Hello I found that SLURM installations that use cgroup plugin and have TaskAffinity=yes in cgroup.conf have problems with OpenMPI: all processes on non-launch node are assigned on one core. This leads to quite poor performance. The problem can be seen only if using mpirun to start parallel application in batch script. For example: *mpirun ./mympi* If using srun with PMI affinity is setted properly: *srun ./mympi.*
Close look shows that the reason lies in the way Open MPI use srun to launch ORTE daemons. Here is example of the command line: *srun* *--nodes=1* *--ntasks=1* --kill-on-bad-exit --nodelist=node02 *orted*-mca ess slurm -mca orte_ess_jobid 3799121920 -mca orte_ess_vpid Saying *--nodes=1* *--ntasks=1* to SLURM means that you want to start one task and (with TaskAffinity=yes) it will be binded to one core. Next orted use this affinity as base for all spawned branch processes.

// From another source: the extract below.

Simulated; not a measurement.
{"formula": "Bi2Sn2O7", "space_group": "Cc", "property": "electric field gradients and quadrupole couplings", "method": {"name": "r²SCAN", "program": "dft", "known_error": "In our tests on 74 crystals, 83 quadrupole couplings of various elements lay typically 10% from the measured ones, and within 25% four times in five, though small ones can be far off."}, "notes": ["The gradients are for atoms at rest. Vzz is the tensor's principal value of largest size. A coupling is the size of eQVzz/h, for the isotope's tabulated quadrupole moment Q (Stone, IAEA, INDC(NDS)-0833, 2021, and for Bi arXiv:2503.19488). A site's number counts its element's sites in the structure's order. The gradients are calculated with harder PAW data than usual, which can change the gradients at elements other than Bi by about a tenth.", "Spin–orbit coupling is left out, which can move the gradients at and beside Bi and Sn. In our tests it moved some heavy elements' by next to nothing, and Bi's in Bi₂Se₃ by over half.", "The remaining notes are on the crystal's structure and ground state.", "With spin–orbit coupling a gap in r²SCAN is usually too narrow, so it needn't be nearer the real one than the gap without."], "caution": "Some of these results are doubtful; see the notes after them.", "values": {"sites": {"Bi1": {"Vzz_1e21_V_per_m2": 21.2, "asymmetry": 0.84, "Vzz_axis": "at 88° to its shortest bond (to O)", "isotope": "209Bi", "quadrupole_coupling_size_MHz": 216, "highest_NQR_line_MHz": 33.9}, "Bi2": {"Vzz_1e21_V_per_m2": -23.9, "asymmetry": 0.63, "Vzz_axis": "at 52° to its shortest bond (to O)", "isotope": "209Bi", "quadrupole_coupling_size_MHz": 244, "highest_NQR_line_MHz": 39.3}, "Bi3": {"Vzz_1e21_V_per_m2": -25.0, "asymmetry": 0.7, "Vzz_axis": "at 28° to its shortest bond (to O)", "isotope": "209Bi", "quadrupole_coupling_size_MHz": 255, "highest_NQR_line_MHz": 40.8}, "Bi4": {"Vzz_1e21_V_per_m2": 21.3, "asymmetry": 0.85, "Vzz_axis": "at 87° to its shortest bond (to O)", "isotope": "209Bi", "quadrupole_coupling_size_MHz": 217, "highest_NQR_line_MHz": 34.0}, "Sn1": {"Vzz_1e21_V_per_m2": 4.78, "asymmetry": 0.72}, "Sn2": {"Vzz_1e21_V_per_m2": 4.69, "asymmetry": 0.39}, "Sn3": {"Vzz_1e21_V_per_m2": 4.83, "asymmetry": 0.33}, "Sn4": {"Vzz_1e21_V_per_m2": 5.17, "asymmetry": 0.53}, "O1": {"Vzz_1e21_V_per_m2": 2.9, "asymmetry": 0.59, "isotope": "17O", "quadrupole_coupling_size_MHz": 1.8, "highest_NQR_line_MHz": 0.509}, "O2": {"Vzz_1e21_V_per_m2": -6.55, "asymmetry": 0.68, "isotope": "17O", "quadrupole_coupling_size_MHz": 4.05, "highest_NQR_line_MHz": 1.13}, "O3": {"Vzz_1e21_V_per_m2": -6.44, "asymmetry": 0.19, "isotope": "17O", "quadrupole_coupling_size_MHz": 3.99, "highest_NQR_line_MHz": 1.19}, "O4": {"Vzz_1e21_V_per_m2": -7.0, "asymmetry": 0.45, "isotope": "17O", "quadrupole_coupling_size_MHz": 4.33, "highest_NQR_line_MHz": 1.25}, "O5": {"Vzz_1e21_V_per_m2": -6.9, "asymmetry": 0.11, "isotope": "17O", "quadrupole_coupling_size_MHz": 4.27, "highest_NQR_line_MHz": 1.28}, "O6": {"Vzz_1e21_V_per_m2": -5.94, "asymmetry": 0.67, "isotope": "17O", "quadrupole_coupling_size_MHz": 3.68, "highest_NQR_line_MHz": 1.03}, "O7": {"Vzz_1e21_V_per_m2": -6.93, "asymmetry": 0.14, "isotope": "17O", "quadrupole_coupling_size_MHz": 4.29, "highest_NQR_line_MHz": 1.28}, "O8": {"Vzz_1e21_V_per_m2": -7.0, "asymmetry": 0.57, "isotope": "17O", "quadrupole_coupling_size_MHz": 4.33, "highest_NQR_line_MHz": 1.23}, "O9": {"Vzz_1e21_V_per_m2": -6.29, "asymmetry": 0.6, "isotope": "17O", "quadrupole_coupling_size_MHz": 3.89, "highest_NQR_line_MHz": 1.1}, "O10": {"Vzz_1e21_V_per_m2": -6.95, "asymmetry": 0.14, "isotope": "17O", "quadrupole_coupling_size_MHz": 4.3, "highest_NQR_line_MHz": 1.29}, "O11": {"Vzz_1e21_V_per_m2": -6.52, "asymmetry": 0.48, "isotope": "17O", "quadrupole_coupling_size_MHz": 4.04, "highest_NQR_line_MHz": 1.16}, "O12": {"Vzz_1e21_V_per_m2": -7.22, "asymmetry": 0.62, "isotope": "17O", "quadrupole_coupling_size_MHz": 4.47, "highest_NQR_line_MHz": 1.26}, "O13": {"Vzz_1e21_V_per_m2": -6.89, "asymmetry": 0.51, "isotope": "17O", "quadrupole_coupling_size_MHz": 4.26, "highest_NQR_line_MHz": 1.22}, "O14": {"Vzz_1e21_V_per_m2": 2.62, "asymmetry": 0.71, "isotope": "17O", "quadrupole_coupling_size_MHz": 1.62, "highest_NQR_line_MHz": 0.449}}}, "structure": {"cell": {"a": 13.201, "b": 7.563, "c": 13.179, "beta": 110.02}, "sites": [["Bi", "4a", 0, 0.0159, 0], ["Bi", "4a", 0.0426, 0.4739, 0.5024], ["Bi", "4a", 0.0578, 0.2458, 0.7663], ["Bi", "4a", 0.2814, 0.2075, 0.0367], ["Sn", "4a", 0.0277, 0.2474, 0.2673], ["Sn", "4a", 0.2762, 0.4955, 0.264], ["Sn", "4a", 0.2803, 0.251, 0.5205], ["Sn", "4a", 0.2811, -0.0007, 0.774], ["O", "4a", 0.1068, 0.2453, 0.9463], ["O", "4a", 0.1136, 0.4563, 0.2354], ["O", "4a", 0.1172, 0.2617, 0.432], ["O", "4a", 0.1174, 0.0389, 0.2416], ["O", "4a", 0.234, 0.2527, 0.7969], ["O", "4a", 0.2337, 0.4495, 0.6019], ["O", "4a", 0.2518, 0.045, 0.61], ["O", "4a", 0.3063, 0.2464, 0.223], ["O", "4a", 0.313, 0.0405, 0.4368], ["O", "4a", 0.323, 0.4377, 0.4277], ["O", "4a", 0.4397, 0.4476, 0.8131], ["O", "4a", 0.4408, 0.2738, 0.6073], ["O", "4a", 0.4425, 0.0571, 0.8162], ["O", "4a", 0.4777, 0.2552, 0.0673]], "relaxed_in": "r²SCAN", "starting_structure": "a calculated one from the Open Quantum Materials Database"}, "ground_state": {"method": "r²SCAN", "program": "dft", "energy_above_hull_meV_per_atom": 0, "magnetic_order": "none"}, "notes_on_the_results": {"notes": ["By Löwdin's projections, Bi2's p orbital along the axis of Vzz holds 0.57 electrons, and the two across it 0.51 each on average; Bi3's p orbital along the axis of Vzz holds 0.57 electrons, and the two across it 0.51 each on average; Bi4's p orbital along the axis of Vzz holds 0.50 electrons, and the two across it 0.54 each on average. These counts move charge from anions to cations, so they compare only between sites with like neighbours, and to about 0.03 electron. In our tests an imbalance of under 0.2 electron followed the gradient poorly.", "Where the asymmetry is near 1, Vzz's sign and axis say little.", "The remaining notes are on the crystal's structure and ground state.", "Learned potentials relaxed some other structures of this formula and put them higher, and DFT didn't calculate them, so one may still be lower.", "The ground state's band edges weren't searched for again with spin–orbit coupling, so its gap with that may be too wide.", "Without spin–orbit coupling, a wide gap in r²SCAN of an oxide of Bi is typically within about 10% of the measured edge of absorption."]}, "run_times": {"this_property": ["r²SCAN single point with electric field gradients (44 atoms, 64 k-points, 800 eV cutoff): 1.8 min on 16 vCPUs (AMD EPYC).", "r²SCAN single point (44 atoms, 64 k-points): 55 s on 16 vCPUs (AMD EPYC).", "Together these used 43 vCPU-minutes."]}}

If I understand correctly the problem behind using srun is that if you say *srun* *--nodes=1* *--ntasks=4* - then SLURM will spawn 4 independent orted processes binded to different cores which is not what we really need. I found that disabling of cpu binding as a fast hack works good for cgroup plugin. Since job runs inside a group which has core access restrictions, spawned branch processes are executed under nodes scheduler control on all allocated cores. The command line looks like this: srun *--cpu_bind=none* --nodes=1 --ntasks=1 --kill-on-bad-exit --nodelist=node02 orted -mca ess slurm -mca orte_ess_jobid 3799121920 -mca orte_ess_vpid This solution will probably won't work with SLURM task/affinity plugin. Also it may be a bad idea when strong affinity desirable. My patch to stable Open MPI version (1.6.5) is attached to this e-mail. I will try to make more reliable solution but I need more time and beforehand would like to know opinion of Open MPI developers. -- С Уважением, Поляков Артем Юрьевич Best regards, Artem Y. Polyakov
diff -Naur openmpi-1.6.5-old/orte/mca/plm/slurm/plm_slurm_module.c openmpi-1.6.5-new/orte/mca/plm/slurm/plm_slurm_module.c --- openmpi-1.6.5-old/orte/mca/plm/slurm/plm_slurm_module.c 2012-04-03 10:30:29.000000000 -0400 +++ openmpi-1.6.5-new/orte/mca/plm/slurm/plm_slurm_module.c 2014-02-12 03:59:23.763664648 -0500 @@ -257,6 +257,8 @@ /* add the srun command */ opal_argv_append(&argc, &argv, "srun"); + opal_argv_append(&argc, &argv, "--cpu_bind=none"); /* Append user defined arguments to srun */ if ( NULL != mca_plm_slurm_component.custom_args ) {